Sanders explains that one reason migrants made so much more money were higher levels of education, as a lack of resources and knowledge hindered migration. "One myth they had to overcome," Wilkerson writes, "was that they were bedraggled hayseeds just off the plantation." (White southerners, from the smaller migration out of Appalachia, encountered virtually identical stereotypes in Chicago.) In the later periods of the Great Migration, migrant Southern blacks had not just more education than those who stayed behind, they had more than Northern whites as well:
Against nearly every assumption about the Migration, the 1965 census found that the migrants of the 1950s—particularly those who came from towns and cities… had more education than even the northern white population they joined. The percentage of postwar black migrants who had graduated from high school was as high or higher than that of native whites in New York, Cleveland, Philadelphia, and St. Louis and close to the percentage of whites in Chicago.
Which leads us back to the staggering income immobility in the cotton belt. Slavery and sharecropping drove better-educated blacks out of the South, particularly from its poorest areas, leaving concentrated poverty behind and setting a devastated region back further still.

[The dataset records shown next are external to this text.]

cubic CaF6Zr / AFQMC on the volume (with the RPA's size correction) / bulk modulus from auxiliary-field quantum Monte Carlo: 62.4 GPa / V_0 (AFQMC): 19.31 Å3/atom / relative change in cell volume on going from DFT to auxiliary-field QMC: -0.6 % [measured: bulk modulus = 37 GPa (300 K)]
ZnAlSbTe [Pmn21] / HSE06 / calculated E_g (direct): 2.22 eV
Mn2SiO4 [Pnma], (100) surface / r2SCAN+U / surface energy σ: 0.8 J m⁻²
Ge3Sc5 [P63/mcm] / r2SCAN / bulk elastic modulus: 91 GPa
CdLiO2Rb [C2/m] / r2SCAN / theoretical density: 5.01 g/cm3 / energy above the convex hull of competing phases: 3 meV per atom / cohesive energy of the solid: 3.29 eV per atom
NbS3-I [P-1] / r2SCAN+rVV10 / modulus of rigidity (G): 28 GPa / elastic modulus: 70 GPa
MoN2Zn [P63mc] / r2SCAN / heat of formation: -0.4 eV per atom
Ba3PdIn2 [Pnma] / r2SCAN / heat of formation: -0.5 eV per atom
TlSe-type GaInTe2 / r2SCAN+rVV10 / heat of formation: -0.3 eV per atom
LiYS2 [R-3m] / r2SCAN+rVV10, at 300 K with vibrations / V(300 K) from r2SCAN with phonon contributions: 20.59 Å3/atom
CCsF3O [P21/c] / r2SCAN / bulk elastic modulus: 15 GPa
LuO3V perovskite / r2SCAN+U / largest site-resolved magnetic moment: 1.52 μB / spontaneous magnetization: 0.43 T / energetic preference for ferromagnetism over the lowest-lying alternative ordering: 5 meV per magnetic atom [measured: ordered moment = 1.18 μB (distorted perovskite, for V, 4.2 K, neutron diffraction)]
RbCuZrS3 [Cmcm], (010) surface / r2SCAN / surface energy σ: 0.4 J m⁻²
Mg2InSbN4 [Pmn21] / HSE06 / calculated E_g (direct): 2.24 eV / calculated band gap in the presence of spin-orbit coupling: 2.24 eV
CaAuAs [P63/mmc] / r2SCAN+rVV10 / modulus of rigidity (G): 34 GPa / elastic modulus: 88 GPa
Sr4Fe3O10 [I4/mmm] / PBEsol+DMFT at 600 K / share of the density of states projected onto magnetic ions at the poorer edge of that gap: 0.00 %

The persistence of slavery and sharecropping as economic models burdened the South for much of the 20th century. Decades after the Civil War, it was worse in some ways than the decades immediately following the War:
The post-bellum South was not, as some historians have termed it, a developing bourgeois society; in many ways it was not developing at all. Between the Civil War and World War II, the economies of the South and North were undergoing what [Gavin] Wright says was a divergence at a basic level. The gap between Southern and Northern wages was greater in the 20's and 30's than it had been at any time since the Civil War. The South's stagnation, in Mr. Wright's view, was caused by the low wages paid by planters and industrialists; as a result, they had little incentive to mechanize or innovate.
Innovation was snuffed out at levels much lower than industry, according to Wright: "the planters and employers who dominated regional politics were well aware that education greatly increased the probability that a young person would leave both the home county and ultimately the entire region."
The South actively pushed against industrialization. The results can be seen in a map that the Atlantic's Alexis Madrigal found of electricity usage in 1921, before the New Deal essentially forced modernization on the South: "In essence, the entire south used relatively less electricity than the rest of the country." Some Southern states less than others.
Fear of education retarded technological progress in the South while continuing to depress wages. Mississippi got the worst of it (from Wright):
As Wright points out, "both the absolute and relative differentials were higher in the 1920s than at any time since the Civil War."
The politics and culture of the South sapped the productivity and promise of its citizens, on a regional level and as a whole—for blacks much more than whites, but certainly for both; during the centuries of slavery, but also in the century afterwards. Sunstein may well be right that current laws inhibit economic mobility in the South, but centuries of prior law continue to drag on its people—while pulling on the strings of history that run north up the Mississippi River and the Illinois Central line.